THE KYC WALL
Every bank account in the developed world requires Know Your Customer verification — a government ID, a face, a residential address. The Bank Secrecy Act (1970) and FATF's 40 Recommendations built this regime to fight money laundering. An AI agent has none of these attributes, which is why no regulated bank can legally onboard one as an account holder.
WHY STABLECOINS FIT
A stablecoin wallet is just a cryptographic keypair. No identity, no jurisdiction, no business hours. An agent can generate one in milliseconds, hold dollar-pegged value, and settle a payment in seconds for fractions of a cent. The same properties that worry regulators — permissionless creation, instant finality — are exactly what machine-to-machine commerce requires.
THE STABLECOIN MARKET
Two issuers dominate. Tether (USDT) and Circle (USDC) together hold roughly 90% of the stablecoin float, backed mostly by US Treasury bills. The total supply has grown from near-zero in 2018 to over $200bn — Tether alone is now among the top 20 holders of US government debt, larger than Germany.
WHAT FIDO ACTUALLY IS
The FIDO Alliance is the industry consortium behind passkeys — the cryptographic replacement for passwords now built into every major browser and operating system. Its standards are royalty-free and developed openly. Donating a protocol to FIDO is the standard move when a single company wants its spec adopted as neutral infrastructure rather than a proprietary moat.

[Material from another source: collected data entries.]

Computed values

formula; system; functional; remark; result
NiAl(110) + 1.1 N/nm² (adsorbed on the bare surface); reaction 1/2 N2(g) → N(surface), 0.92 nm² cell; rev-vdW-DF2//r²SCAN+rVV10; r2SCAN+rVV10 missed its lab check; mean reaction energy between zero coverage and this coverage -0.37 eV
Cu(111) + 9.1 Br/nm² (adsorbed on the bare surface); reaction Br(g) → Br(surface), 0.66 nm² cell; r²SCAN+rVV10; "this method missed its lab check; a rebuilt layer, which a real surface needn't reach"; mean reaction energy between zero coverage and this coverage -2.76 eV
AlN(10-10), with one OH on each top Al and one H on each top N, after replacing 4.3 OH per nm² by Cl; reaction OH(surface) + HCl(g) → Cl(surface) + H2O(g), 0.93 nm² cell; RPBE//r²SCAN+rVV10; "not checked against measurements; the starting surface has a lower form"; "mean reaction energy between zero coverage and this coverage -0.03 eV; mean differential reaction energy over the coverage step from 2.2 per nm² to this coverage 0.02 eV"
HfO2 (amorphous, initially bare) after 2-for-1 substitution of Br for O at 5.0 O sites per square nanometer; reaction O(surface) + 2 HBr(g) → 2 Br(surface) + H2O(g), 1.20 nm² cell; rev-vdW-DF2//r²SCAN+rVV10; "not checked against measurements; a rebuilt layer, which a real surface needn't reach; one patch of a glass that a learned potential made"; "mean reaction energy between zero coverage and this coverage -1.14 eV; mean differential reaction energy over the coverage step from 2.5 per nm² to this coverage -0.56 eV"
initially bare Si(100), with buckled dimers (p(2×2)), after adsorbing 0.8 HCl per nm²; reaction HCl(g) → HCl(surface, split or whole), 1.18 nm² cell; RPBE//r²SCAN+rVV10; r2SCAN+rVV10 missed its lab check on metals; mean reaction energy between zero coverage and this coverage -2.32 eV
Al(111) + 3.6 F/nm² (adsorbed on the bare surface); reaction HF(g) → F(surface) + 1/2 H2(g), 0.83 nm² cell; RPBE//r²SCAN+rVV10; "r2SCAN+rVV10 missed its lab check; a rebuilt layer, which a real surface needn't reach"; mean reaction energy between zero coverage and this coverage -1.22 eV
initially bare Ge(100), with buckled dimers (p(2×2)), after adsorbing 12.5 N per nm²; reaction NH3(g) → N(surface) + 3/2 H2(g), 1.28 nm² cell; HSE06//r²SCAN+rVV10; "r2SCAN+rVV10 missed its lab check on metals; a rebuilt layer, which a real surface needn't reach"; mean reaction energy between zero coverage and this coverage 1.36 eV
Mo(110), with half a layer of O in threefold hollows (2×1), after adsorbing 10.7 Cl per nm²; reaction Cl(g) → Cl(surface), 1.12 nm² cell; rev-vdW-DF2//r²SCAN+rVV10; "r2SCAN+rVV10 missed its lab check; a rebuilt layer, which a real surface needn't reach"; mean reaction energy between zero coverage and this coverage -2.97 eV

THE AGENT AUTHORIZATION PROBLEM
If an agent can spend, who is liable when it spends wrongly? Existing card networks resolve this with chargebacks — the consumer disputes, the merchant eats the loss, the bank arbitrates. Stablecoin transactions are final on settlement; there is no chargeback. Agentic commerce protocols must encode authorization scope (what, how much, for how long) into the payment itself, because the rails offer no recourse after the fact.
THE PRECEDENT
Machine-readable payments are not new. SWIFT (1973) standardized interbank messaging. ISO 20022 standardized payment data. EDI standardized supplier invoicing in the 1980s. Each replaced human-mediated workflows with deterministic rails. The pattern: when a new class of actor needs to transact at scale, the rail gets rebuilt around the actor's constraints, not retrofitted onto the old one.